Directions for this task
Below is some data. Retype exactly the lines starting at the one with "Harmonic-mean hole mass" and ending at the one with "Shear modulus (GPa) | PBEsol gives 13".
─── Material supplied
Trigonal SrAs2Sc2O7 from first principles

SrAs2Sc2O7 was modelled from SrBi2Al2O7 (R32) by replacing Al by Sc, then replacing Bi by As.

r2SCAN: meta-GGA DFT (our DFT code), gave the structure
HSE06: hybrid DFT (VASP), at the r2SCAN geometry
PBEsol: plane-wave DFT (our DFT code), relaxed for itself
MACE-MPA-0: machine-learned potential, relaxed for itself

Computing times, on virtual CPUs of a shared AMD EPYC server
Method | k-points | One run
r2SCAN (our DFT code) | 5×5×5 | 57 s on 1 CPU
PBEsol (our DFT code) | 5×5×5 | 39 s on 1 CPU
r2SCAN+D3(BJ) (our DFT code) | 5×5×5 | 31 s on 1 CPU
TASK (VASP) | 5×5×5 | not given
HSE06 (VASP) | 3×3×3 | not given
HSE06+BSE (VASP) | 5×5×5 | not given
MACE-MPA-0 | n/a | under 1 s on 1 CPU
One run is the wall time to compute the 12-atom cell from scratch, at fixed geometry with those k-points, plus any analysis of its bands, orbitals and charges, which differs between methods. The time of a method with +BSE in its name includes its semilocal bands and screening, but not the run whose gap it borrows.

Property | Method and value
Band gap (eV) | r2SCAN gives 4.45, HSE06 gives 5.33, PBEsol gives 3.99
Formation energy (eV/atom) | r2SCAN gives −2.613, PBEsol gives −2.465, MACE-MPA-0 gives −2.573
Volume per atom (Å³) | r2SCAN gives 17.93, PBEsol gives 17.74, MACE-MPA-0 gives 18.99
Mean static permittivity | r2SCAN gives 7.1, PBEsol gives 7.6
Bulk modulus (GPa) | PBEsol gives 49
Harmonic-mean hole mass (m_e) | r2SCAN gives 2.04, PBEsol gives 2.08
Mean electronic permittivity | r2SCAN gives 3.11, PBEsol gives 3.33
Shear modulus (GPa) | PBEsol gives 13

In r2SCAN the gap is indirect; the valence edge is mainly O p and As p. Excitons were added by the Bethe-Salpeter equation (HSE06+BSE, in VASP), on PBEsol bands moved rigidly to the gap of HSE06. In tests, such excitons' binding energies lay up to 35% above those of published calculations. The ions are held still. In a polar crystal their screening weakens the real binding, at times severalfold if it is well under 1 eV. The equation's k-mesh and limited bands can put its refractive index 5% off, or 10% near the absorption edge. HSE06's gap is often 1 to 3 eV too narrow in a wide-gap crystal, and about 1 eV in a thin film, which puts the excitons too low by as much, and an index up to 15% too high. In HSE06+BSE, the lowest direct exciton's binding energy is 1.16 eV, the lowest bright exciton's energy is 4.41 eV and the mean refractive index at 589 nm is 1.92. The binding energy counts from the smallest direct gap, and that exciton is bright.

At 0 K, r2SCAN finds no imaginary vibration at the zone centre, though MACE-MPA-0 finds it unstable, with imaginary vibration at the zone centre (down to 52i cm⁻¹).

{"space_group": "R32 (No. 155, hexagonal axes)", "abc_angstrom": [5.501, 5.501, 24.635], "angles": [90, 90, 120], "sites": [["O", "3b", 0, 0, 0.5], ["O", "18f", 0.3965, 0.0388, 0.0629], ["Sc", "6c", 0, 0, 0.4235], ["Sr", "3a", 0, 0, 0], ["As", "6c", 0, 0, 0.235]]}

Sr has 6 O at 2.60 Å; Sc has 4 O at 1.88 to 2.01 Å; As has 3 O at 1.78 Å.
──────
Written solution
Harmonic-mean hole mass (m_e) | r2SCAN gives 2.04, PBEsol gives 2.08
Mean electronic permittivity | r2SCAN gives 3.11, PBEsol gives 3.33
Shear modulus (GPa) | PBEsol gives 13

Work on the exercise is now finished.